With so many choices, there’s no realistic chance of finding the one book that’s most right for whatever version of me stands before the shelves on a particular day in a particular mood in a particular phase of my life. If I’m being reasonable, I settle: I understand the right book to be mythical and pick a right book.

If I’m being unreasonable, stingy, and risk-averse, I flip through book after book, failing to connect and finally succumbing to a 57-channels-and-nothin’-on lie. I become incapable of imagining that I’ll ever feel the way I feel right now.

The way I feel right now has everything to do with novelist Chris Bachelder. In the week or two since I learned of his existence via The Believer, I’ve blogged about him here and here.

If we can pretend for a minute that reading someone’s fiction for the first time is exactly like a blind date, then my blind date with Bachelder’s Lessons in Virtual Tour Photography soared well beyond a cautious “let’s do this again.”

Don’t make me get more specific. I’ve painted myself into a corner with this blind-date analogy, and I don’t want the pressure of knowing that Bachelder’s armada of attorneys will slap me with a restraining order if my words fail to convey the distinction between falling in love with a writer and falling in love with a writer’s writing.

What I’m feeling — this glorious buzz that I bet you’ve felt since you love books enough to endure seven paragraphs of me going on like this — smashes the 57-channels-and-nothin’-on lie. It’s the feeling of believing that Bachelder’s U.S.! is the one book I should read next.

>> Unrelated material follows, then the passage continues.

-1.28, "in_the_perfect_crystal": -1.26}]}}}, "second_code": {"method": "Our DFT code repeated the stable states in r²SCAN as single points on VASP's structures and spins, with its own PAW files and its own energies of the elements. It then searched each for a lower electronic state, with the spin free and the atoms held. The structures, the band edges, any change in a larger supercell and any hydrogen-like estimate are taken from the first calculation, so those aren't checked. For a localised carrier only the closed shell at its structure was repeated, since its energy is taken from that.", "formation_energy_from_the_elements_in_mid_gap": {"VASP_eV": 0.53, "dft_eV": 0.35, "difference_as_percent": -33.5}, "search_by_charge": {"+2": "It found no state more than 0.05 eV lower."}}}, "HSE06": {"method": {"name": "HSE06 supercell at one k-point, with the atoms relaxed from where r²SCAN left them after a search in PBEsol, and corrected for its size, with r²SCAN's changes of energy in a larger supercell of 190 atoms", "program": "Our DFT code, after the semilocal runs in VASP 6.6.1, with our own scripts for the search, the relaxations and the size correction", "known_error": "As it's run here, against 18 measured levels of s and p elements on a site (13 in Si or Ge), this method was 0.08 eV off on average, or 9% of the gap (36% at worst), and mostly too high, where guessing mid-gap is 32% off. That passed our mark. The tests of the method as it's run here weren't blind: the calculation, and our rules for which values count, were refined after results on those cases had been seen, though nothing was fitted to them."}, "values": {"host_band_gap_eV": 5.23, "stable_charges": [2, 1, 0], "further_charges_may_be_stable": true, "transition_levels": [{"charges": "+2/+1", "above_valence_band_eV": 4.53, "below_conduction_band_eV": 0.7}, {"charges": "+1/0", "above_valence_band_eV": null, "below_conduction_band_eV": null}], "capture_of_a_carrier": {"charge_before": 1, "captures": "hole", "zero_phonon_line_eV": 4.53, "relaxation_energy_eV": 0.58, "mean_phonon_energy_meV": 81, "huang_rhys_factor": 7.2, "classical_barrier_to_nonradiative_capture_eV": 6.69, "emission_peak_if_radiative_eV": 3.94, "emission_width_at_300_K_eV": 0.53}}}, "DD-RSH-CAM": {"method": {"name": "DD-RSH-CAM supercell at one k-point, with the atoms relaxed from where r²SCAN left them after a search in PBEsol, and corrected for its size, with r²SCAN's changes of energy in a larger supercell of 190 atoms", "program": "Our DFT code, after the semilocal runs in VASP 6.6.1, with our own scripts for the search, the relaxations and the size correction", "known_error": "As it's run here, against 16 measured levels of s and p elements on a site (13 in Si or Ge), this method was 0.10 eV off on average, or 10% of the gap (42% at worst), and mostly too high, where guessing mid-gap is 31% off. That passed our mark. It gave no value for 2 more. The tests of the method as it's run here weren't blind: the calculation, and our rules for which values count, were refined after results on those cases had been seen, though nothing was fitted to them."}, "values": {"host_band_gap_eV": 6.29, "stable_charges": [2, 1, 0], "further_charges_may_be_stable": true, "transition_levels": [{"charges": "+2/+1", "above_valence_band_eV": 5.12, "below_conduction_band_eV": 1.17}, {"charges": "+1/0", "above_valence_band_eV": null, "below_conduction_band_eV": null}], "capture_of_a_carrier": {"charge_before": 1, "captures": "hole", "zero_phonon_line_eV": 5.12, "relaxation_energy_eV": 0.84, "mean_phonon_energy_meV": 95, "huang_rhys_factor": 8.8, "classical_barrier_to_nonradiative_capture_eV": 5.46, "emission_peak_if_radiative_eV": 4.28, "emission_width_at_300_K_eV": 0.68}}}}, "agreement": "The functionals r²SCAN, HSE06 and DD-RSH-CAM agree that this defect can turn positive (a donor level), but not on its charges: in r²SCAN it is stable at a charge of +2 and +1; in HSE06 and DD-RSH-CAM at +2, +1 and 0. A level counts here however deep it is, and needn't dope the crystal. In r²SCAN a state at a disputed charge isn't counted, so that difference may not be real. Further charges may be stable in each. The one level that can be compared is (+2/+1): HSE06 and DD-RSH-CAM put it 87% and 81% of the way up their gaps, and differ by 6% of the gap. Levels that aren't settled in r²SCAN, HSE06 and DD-RSH-CAM are left out of this comparison, and may differ more. These results aren't independent: the hybrids start from r²SCAN's structures and spins, or from each other's, and try no other charge, and r²SCAN takes HSE06's band edges.", "formation_energy_from_the_elements_in_mid_gap": {"about": "The guest comes from its element at 0 K, and any atom that it replaces returns to its own, so no compound limits their chemical potentials. The Fermi level is in the middle of HSE06's gap, and each method has its own lowest charge there. The elements have r²SCAN's structures and magnetic orders in each method, but for weak moments and moves worth under 0.05 eV, and any change that r²SCAN found in a larger supercell is added in each. Unless it's noted otherwise, the r²SCAN and rev-vdW-DF2 values are VASP's, shifted by our DFT code's difference from it on single points in r²SCAN. The HSE06 value comes from the same code and supercells as its levels, with no dispersion forces. The rev-vdW-DF2 value comes from single points in VASP on r²SCAN's structures and spins, at each charge within 0.5 eV of the lowest in r²SCAN. HSE06's and rev-vdW-DF2's formation energies haven't been checked against measurements.", "r²SCAN": {"program": "VASP, shifted towards our DFT code", "charge": 2, "energy_eV": 0.35}, "HSE06": {"program": "our DFT code", "charge": 2, "energy_eV": 0.63, "by_charge_with_fermi_level_at_valence_band_top_eV": {"+2": -4.6, "+1": -0.08}}, "rev-vdW-DF2": {"program": "VASP, shifted towards our DFT code", "charge": 2, "energy_eV": 0.86}, "agreement": {"on_the_sign": "they agree", "spread_eV": 0.51, "spread_as_percent_of_the_mean_size": 83}}, "explaining_quantities": {"about": "These are for the first supercell, and the charges that came out stable, except those whose energy is only an estimate. Each 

energies of formation of AlSb and GaSb do, or as nearly as the contact allows", "AlGaSb₂ is an ordered crystal, which stands for the alloy with equal parts", "a parent compound's calculated gap is 0.2 to 0.4 eV too narrow, so this crystal's is probably narrower than the real alloy's"], "caution": "Some of these results are doubtful; see the notes after them.", "electron_barrier_eV": 0.41, "hole_barrier_eV": 0.43, "hse06_band_gap_eV": 0.85, "interface_energy_J_per_m2": 1.2, "interface_energy_with_no_reservoir_J_per_m2": 1.26, "values_are": "means over the cells", "cells_without_a_result": 0, "barrier_standard_error_eV": 0.08, "barrier_standard_error_is": "from the difference between a cell's two interfaces", "chemical_potentials_against_the_elements_eV": {"Al": -0.3, "Ga": -0.23, "Sb": -0.23, "Cr": -0.66, "P": -0.33}, "cells": [{"contact_face": "(20-1)", "contact_strains_percent": [-0.3, -3.4], "area_angstrom2": 53.6, "formula": "Al12Cr24Ga12P48Sb24", "electron_barrier_eV": 0.48, "hole_barrier_eV": 0.37, "interface_energy_J_per_m2": 0.96, "rough_electron_barriers_at_the_semiconductors_upper_and_lower_faces_from_the_field_in_its_middle_eV": [0.53, 0.42], "k_mesh": [4, 4, 1], "largest_force_eV_per_angstrom": 0.09, "relaxation_settled": true, "thickest_mixed_layer_angstrom": 0.0, "contact_atoms": 72, "contact_atoms_over_3.6_angstrom_from_the_semiconductors": 59, "structure_from_the_learned_potential": {"lattice_angstrom": [[4.358, 6.152, 0.0], [-4.358, 6.152, 0.0], [2.172, 0.652, 43.026]], "species": ["P", "P", "P", "P", "P", "P", "Cr", "Cr", "Cr", "Cr", "Cr", "Cr", "P", "P", "P", "P", "P", "P", "Ga", "Ga", "Sb", "Sb", "Sb", "Sb", "Al", "Al", "Ga", "Ga", "Sb", "Sb", "Sb", "Al", "Sb", "Al", "Ga", "Sb", "Ga", "Sb", "Sb", "Al", "Sb", "Al", "Ga", "Sb", "Ga", "Sb", "Sb", "Al", "Sb", "Al", "Ga", "Sb", "Ga", "Sb", "Sb", "Sb", "Al", "Al", "Sb", "Ga", "Ga", "Sb", "Sb", "Sb", "Al", "Al", "P", "P", "P", "P", "P", "P", "Cr", "Cr", "Cr", "Cr", "Cr", "Cr", "P", "P", "P", "P", "P", "P", "P", "P", "P", "P", "P", "P", "Cr", "Cr", "Cr", "Cr", "Cr", "Cr", "P", "P", "P", "P", "P", "P", "P", "P", "P", "P", "P", "P", "Cr", "Cr", "Cr", "Cr", "Cr", "Cr", "P", "P", "P", "P", "P", "P"], "cartesian_positions_angstrom": [[1.467, 9.042, -16.684], [-1.448, 9.041, -16.685], [0.009, 2.889, -16.665], [1.455, 5.616, -16.346], [-1.438, 5.617, -16.345], [0.008, 11.766, -16.345], [-2.894, 7.304, -15.888], [2.908, 7.304, -15.889], [0.008, 7.285, -15.81], [0.008, 9.861, -15.102], [-1.443, 3.745, -15.073], [1.46, 3.744, -15.075], [-2.934, 5.356, -14.266], [2.945, 5.355, -14.268], [0.009, 2.125, -14.212], [1.51, 8.309, -14.192], [-1.49, 8.309, -14.193], [0.006, 5.341, -14.155], [0.013, 0.159, -12.323], [0.004, 5.94, -11.836], [2.027, 7.576, -11.762], [-2.008, 7.587, -11.761], [0.005, 10.95, -9.933], [0.001, 4.44, -9.718], [2.052, 9.296, -9.739], [-2.047, 9.303, -9.738], [0.004, 12.326, -7.645], [0.003, 6.119, -7.628], [2.152, 7.682, -7.626], [-2.143, 7.684, -7.626], [0.0, 10.772, -5.448], [2.179, 3.076, -5.448], [0.0, 4.62, -5.448], [-2.179, 3.076, -5.448], [4.358, 6.152, -3.269], [-2.179, 7.684, -3.269], [0.0, 6.152, -3.269], [2.179, 7.684, -3.269], [0.0, 10.772, -1.09], [2.179, 3.076, -1.09], [0.0, 4.62, -1.09], [-2.179, 3.076, -1.09], [4.358, 6.152, 1.09], [-2.179, 7.684, 1.09], [0.0, 6.152, 1.09], [2.179, 7.684, 1.09], [0.0, 10.772, 3.269], [2.179, 3.076, 3.269], [0.0, 4.62, 3.269], [-2.179, 3.076, 3.269], [4.358, 6.152, 5.448], [-2.179, 7.684, 5.448], [0.0, 6.152, 5.448], [2.179, 7.684, 5.448], [0.028, 10.745, 7.608], [-0.032, 4.594, 7.609], [2.177, 9.183, 7.631], [-2.182, 9.224, 7.677], [2.175, 7.479, 9.694], [-4.214, 6.223, 9.709], [-0.156, 6.223, 9.711], [-2.184, 7.883, 10.001], [0.139, 10.618, 11.689], [-0.136, 4.466, 11.689], [2.18, 9.0, 11.797], [2.18, 3.271, 12.455], [2.182, 8.273, 14.079], [0.764, 2.069, 14.11], [-0.759, 8.222, 14.111], [-0.704, 5.042, 14.154], [0.706, 11.193, 14.155], [2.18, 5.064, 14.244], [-2.177, 6.633, 15.018], [3.632, 6.667, 15.018], [0.728, 6.669, 15.019], [-0.717, 3.096, 15.775], [0.718, 9.249, 15.776], [-2.179, 9.231, 15.842], [0.731, 4.774, 16.298], [-0.729, 10.926, 16.298], [-2.178, 4.766, 16.311], [-0.727, 7.505, 16.614], [0.732, 1.353, 16.614], [2.182, 7.516, 16.614], [-0.721, 2.688, 18.215], [-2.176, 8.844, 18.228], [0.727, 8.84, 18.215], [0.727, 5.376, 18.426], [3.635, 5.376, 18.426], [-2.177, 5.373, 18.424], [-0.724, 7.079, 18.988], [2.18, 7.081, 18.984], [-3.632, 7.079, 18.988], [0.726, 3.533, 19.907], [-0.726, 9.686, 19.907], [-2.179, 3.532, 19.903], [-0.725, 5.228, 20.433], [2.18, 5.23, 20.435], [-3.63, 5.228, 20.433], [0.729, 7.923, 20.665], [-0.725, 1.771, 20.665], [-2.177, 7.922, 20.666], [0.729, 3.121, 22.304], [-0.723, 9.273, 22.304], [-2.176, 3.119, 22.305], [2.181, 5.814, 22.542], [-3.631, 5.812, 22.54], [-0.723, 5.812, 22.54], [0.727, 7.51, 23.062], [-0.726, 1.358, 23.061], [-2.178, 7.509, 23.057], [2.179, 3.963, 23.976], [0.727, 10.115, 23.978], [-0.727, 3.963, 23.978], [0.73, 5.666, 24.552], [3.63, 5.666, 24.551], [-2.178, 5.666, 24.54], [2.182, 8.353, 24.757], [0.733, 2.195, 24.749], [-0.728, 8.348, 24.749]]}, "structure_relaxed_in_r2scan": {"lattice_angstrom": [[4.358, 6.152, 0.0], [-4.358, 6.152, 0.0], [2.176, 0.615, 42.976]], "species": ["P", "P", "P", "P", "P", "P", "Cr", "Cr", "Cr", "Cr", "Cr", "Cr", "P", "P", "P", "P", "P", "P", "Ga", "Ga", "Sb", "Sb", "Sb", "Sb", "Al", "Al", "Ga", "Ga", "Sb", "Sb", "Sb", "Al", "Sb", "Al", "Ga", "Sb", "Ga", "Sb", "Sb", "Al", "Sb", "Al", "Ga", "Sb", "Ga", "Sb", "Sb", "Al", "Sb", "Al", "Ga", "Sb", "Ga", "Sb", "Sb", "Sb", "Al", "Al", "Sb", "Ga", "Ga", "Sb", "Sb", "Sb", "Al", "Al", "P", "P", "P", "P", "P", "P", "Cr", "Cr", "Cr", "Cr", "Cr", "Cr", "P", "P", "P", "P", "P", "P", "P", "P", "P", "P", "P", "P", "Cr", "Cr", "Cr", "Cr", "Cr", "Cr", "P", "P", "P", "P", "P", "P", "P", "P", "P", "P", "P", "P", "Cr", "Cr", "Cr", "Cr", "Cr", "Cr", "P", "P", "P", "P", "P", "P"], "cartesian_positions_angstrom": [[1.454, 9.023, -16.657], [-1.444, 9.023, -16.657], [0.005, 2.881, -16.654], [1.464, 5.581, -16.305], [-1.454, 5.581, -16.305], [0.005, 11.736, -16.311], [-2.898, 7.289, -15.844], [2.908, 7.289, -15.844], [0.005, 7.248, -15.718], [0.005, 9.831, -15.079], [-1.445, 3.706, -15.054], [1.455, 3.706, -15.054], [-2.931, 5.356, -14.278], [2.942, 5.356, -14.278], [0.005, 2.024, -14.187], [1.508, 8.239, -14.152], [-1.498, 8.24, -14.152], [0.005, 5.341, -14.179], [0.005, 0.254, -12.33], [0.005, 5.864, -11.841], [1.989, 7.553, -11.707], [-1.98, 7.553, -11.706], [0.002, 11.006, -9.95], [0.002, 4.414, -9.698], [2.022, 9.319, -9.726], [-2.018, 9.318, -9.726], [0.002, 12.33, -7.652], [0.002, 6.117, -7.63], [2.145, 7.684, -7.627], [-2.142, 7.684, -7.627], [0.0, 10.772, -5.448], [2.179, 3.076, -5.448], [0.0, 4.62, -5.448], [-2.179, 3.076, -5.448], [4.358, 6.152, -3.269], [-2.179, 7.684, -3.269], [0.0, 6.152, -3.269], [2.179, 7.684, -3.269], [0.0, 10.772, -1.09], [2.179, 3.076, -1.09], [0.0, 4.62, -1.09], [-2.179, 3.076, -1.09], [4.358, 6.152, 1.09], [-2.179, 7.684, 1.09], [0.0, 6.152, 1.09], [2.179, 7.684, 1.09], [0.0, 10.772, 3.269], [2.179, 3.076, 3.269], [0.0, 4.62, 3.269], [-2.179, 3.076, 3.269], [4.358, 6.152, 5.448], [-2.179, 7.684, 5.448], [0.0, 6.152, 5.448], [2.179, 7.684, 5.448], [0.034, 10.785, 7.617], [-0.034, 4.633, 7.617], [2.179, 9.206, 7.624], [-2.179, 9.271, 7.649], [2.179, 7.528, 9.7], [-4.218, 6.271, 9.707], [-0.14, 6.271, 9.708], [-2.179, 7.928, 9.951], [0.116, 10.685, 11.694], [-0.112, 4.533, 11.694], [2.18, 9.06, 11.799], [2.181, 3.26, 12.326], [2.181, 8.339, 14.108], [0.802, 2.109, 14.086], [-0.798, 8.261, 14.086], [-0.719, 5.037, 14.206], [0.723, 11.189, 14.206], [2.181, 5.016, 14.318], [-2.177, 6.647, 15.075], [3.636, 6.675, 15.04], [0.726, 6.675, 15.04], [-0.716, 3.095, 15.746], [0.721, 9.247, 15.746], [-2.177, 9.213, 15.85], [0.737, 4.778, 16.293], [-0.733, 10.93, 16.293], [-2.177, 4.768, 16.313], [-0.71, 7.484, 16.643], [0.714, 1.332, 16.643], [2.181, 7.507, 16.635], [-0.722, 2.684, 18.226], [-2.177, 8.847, 18.231], [0.727, 8.836, 18.226], [0.728, 5.353, 18.424], [3.634, 5.353, 18.424], [-2.177, 5.352, 18.429], [-0.72, 7.062, 19.002], [2.181, 7.062, 18.997], [-3.634, 7.062, 19.002], [0.728, 3.523, 19.894], [-0.724, 9.676, 19.894], [-2.177, 3.519, 19.895], [-0.724, 5.219, 20.426], [2.182, 5.222, 20.428], [-3.629, 5.219, 20.426], [0.728, 7.894, 20.666], [-0.724, 1.742, 20.666], [-2.177, 7.891, 20.668], [0.728, 3.092, 22.294], [-0.724, 9.244, 22.294], [-2.177, 3.086, 22.297], [2.182, 5.762, 22.538], [-3.631, 5.761, 22.534], [-0.722, 5.761, 22.534], [0.729, 7.46, 23.067], [-0.724, 1.308, 23.067], [-2.177, 7.46, 23.062], [2.182, 3.919, 23.959], [0.731, 10.072, 23.96], [-0.726, 3.92, 23.96], [0.729, 5.627, 24.539], [3.634, 5.627, 24.539], [-2.177, 5.63, 24.527], [2.182, 8.299, 24.738], [0.73, 2.137, 24.73], [-0.726, 8.289, 24.73]]}}, {"contact_face": "(11-1)", "contact_strains_percent": [0.6, -3.2], "area_angstrom2": 53.6, "formula": "Al15Cr20Ga12P40Sb25", "electron_barrier_eV": 0.24, "hole_barrier_eV": 0.61, "interface_energy_J_per_m2": 1.28, "rough_electron_barriers_at_the_semiconductors_upper_and_lower_faces_from_the_field_in_its_middle_eV": [0.5, -0.02], "k_mesh": [4, 4, 1], "largest_force_eV_per_angstrom": 0.091, "relaxation_settled": true, "thickest_mixed_layer_angstrom": 0.0, "contact_atoms": 60, "contact_atoms_over_3.6_angstrom_from_the_semiconductors": 36, "structure_from_the_learned_potential": {"lattice_angstrom": [[4.358, 6.152, 0.0], [-4.358, 6.152, 0.0], [0.868, 1.715, 42.138]], "species": ["P", "P", "P", "P", "P", "P", "P", "P", "Cr", "Cr", "Cr", "Cr", "P", "P", "P", "P", "Al", "Al", "Sb", "Sb", "Sb", "Sb", "Ga", "Ga", "Al", "Al", "Sb", "Sb", "Sb", "Sb", "Ga", "Ga", "Sb", "Al", "Sb", "Al", "Ga", "Sb", "Ga", "Sb", "Sb", "Al", "Sb", "Al", "Ga", "Sb", "Ga", "Sb", "Sb", "Al", "Sb", "Al", "Ga", "Sb", "Ga", "Sb", "Al", "Al", "Sb", "Sb", "Ga", "Sb", "Sb", "Ga", "Sb", "Al", "Al", "Al", "P", "P", "P", "P", "Cr", "Cr", "Cr", "Cr", "P", "P", "P", "P", "P", "P", "P", "P", "Cr", "Cr", "Cr", "Cr", "P", "P", "P", "P", "P", "P", "P", "P", "Cr", "Cr", "Cr", "Cr", "P", "P", "P", "P", "P", "P", "P", "P", "Cr", "Cr", "Cr", "Cr"], "cartesian_positions_angstrom": [[3.448, 6.536, -18.655], [-0.91, 6.536, -18.655], [1.347, 10.357, -18.362], [1.349, 4.205, -18.364], [-1.007, 9.82, -17.697], [-1.008, 3.668, -17.698], [-3.102, 7.489, -17.495], [1.256, 7.488, -17.496], [0.223, 11.55, -16.773], [0.224, 5.396, -16.774], [-0.886, 1.674, -16.744], [-0.886, 7.825, -16.744], [2.411, 6.039, -15.828], [-1.947, 6.037, -15.828], [0.39, 3.199, -15.524], [0.39, 9.351, -15.525], [-1.974, 8.492, -14.594], [2.383, 8.494, -14.594], [-0.828, 10.942, -13.955], [-0.827, 4.791, -13.955], [-2.154, 7.71, -12.031], [2.205, 7.712, -12.032], [0.04, 6.22, -11.846], [-4.32, 6.219, -11.846], [2.175, 3.098, -9.831], [2.175, 9.249, -9.83], [0.001, 10.764, -9.762], [-0.001, 4.612, -9.762], [2.184, 7.703, -7.654], [-2.174, 7.702, -7.656], [0.004, 12.327, -7.596], [0.004, 6.175, -7.596], [0.0, 10.772, -5.448], [2.179, 3.076, -5.448], [0.0, 4.62, -5.448], [-2.179, 3.076, -5.448], [4.358, 6.152, -3.269], [-2.179, 7.684, -3.269], [0.0, 6.152, -3.269], [2.179, 7.684, -3.269], [0.0, 10.772, -1.09], [2.179, 3.076, -1.09], [0.0, 4.62, -1.09], [-2.179, 3.076, -1.09], [4.358, 6.152, 1.09], [-2.179, 7.684, 1.09], [0.0, 6.152, 1.09], [2.179, 7.684, 1.09], [0.0, 10.772, 3.269], [2.179, 3.076, 3.269], [0.0, 4.62, 3.269], [-2.179, 3.076, 3.269], [4.358, 6.152, 5.448], [-2.179, 7.684, 5.448], [0.0, 6.152, 5.448], [2.179, 7.684, 5.448], [2.163, 3.107, 7.596], [2.179, 9.249, 7.606], [-0.005, 10.756, 7.619], [-0.009, 4.616, 7.638], [0.041, 0.147, 9.661], [-2.092, 7.693, 9.727], [2.131, 7.672, 9.743], [0.016, 6.069, 9.857], [-0.166, 11.076, 12.055], [-0.167, 5.181, 12.18], [-2.363, 8.088, 12.333], [2.067, 8.084, 12.36], [-0.129, 2.87, 12.694], [-0.148, 8.291, 13.206], [2.118, 5.887, 13.418], [-2.222, 5.884, 13.425], [0.966, 10.071, 14.286], [0.982, 4.025, 14.368], [-0.051, 0.088, 14.519], [-0.076, 6.284, 14.611], [-1.166, 10.427, 15.181], [-1.178, 4.274, 15.182], [1.058, 1.965, 15.32], [1.093, 8.09, 15.394], [3.131, 7.55, 15.992], [-1.299, 7.562, 16.035], [-3.323, 5.193, 16.28], [1.042, 5.221, 16.355], [-0.068, 3.178, 16.999], [-0.067, 9.322, 17.004], [-1.157, 5.604, 17.26], [3.219, 5.606, 17.252], [2.116, 3.577, 17.956], [-2.24, 3.576, 17.951], [0.018, 7.372, 18.193], [0.022, 1.224, 18.178], [2.036, 6.832, 18.824], [-2.327, 6.831, 18.824], [-0.05, 10.62, 19.056], [-0.055, 4.466, 19.062], [-1.151, 2.44, 19.778], [-1.151, 8.592, 19.779], [-2.237, 4.874, 20.021], [2.121, 4.873, 20.019], [1.025, 2.854, 20.742], [1.025, 9.008, 20.741], [-1.061, 6.632, 20.972], [3.298, 6.632,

Here’s what the back cover of U.S.! says about the novel: “In Chris Bachelder’s bizarre world, muckraker Upton Sinclair is repeatedly exhumed (and miraculously resurrected) by beleaguered but optimistic leftists, and then gunned down (and once harpooned!) by those seeking fame, fortune, and American business as usual.”

If that premise doesn’t make you wince and flee, you may be pleased to learn that Bachelder read from the novel in 2006 when he was still teaching at Colorado College. You can hear his reading by pressing play above or by clicking this link. A full listing for the Colorado College Notable Lectures & Performances podcast is here.

Once again, the octopus extends its tentacles all over the instrument, touching and probing the bagpipe. The tentacles gingerly move over the blowstick, the drones, and the bag. This happens for quite some time, the octopus continuing to touch the bagpipe without playing it. Eventually the bartender comes over and says to the man next to the octopus, “Well, buddy, is he going to play it or not?” And the octopus says …

- Chris Bachelder in The Believer

This is from “The Dead Chipmunk (An Interrogation Into The Mechanisms of Jokes)” — a piece that’s more enjoyable than it has any right to be.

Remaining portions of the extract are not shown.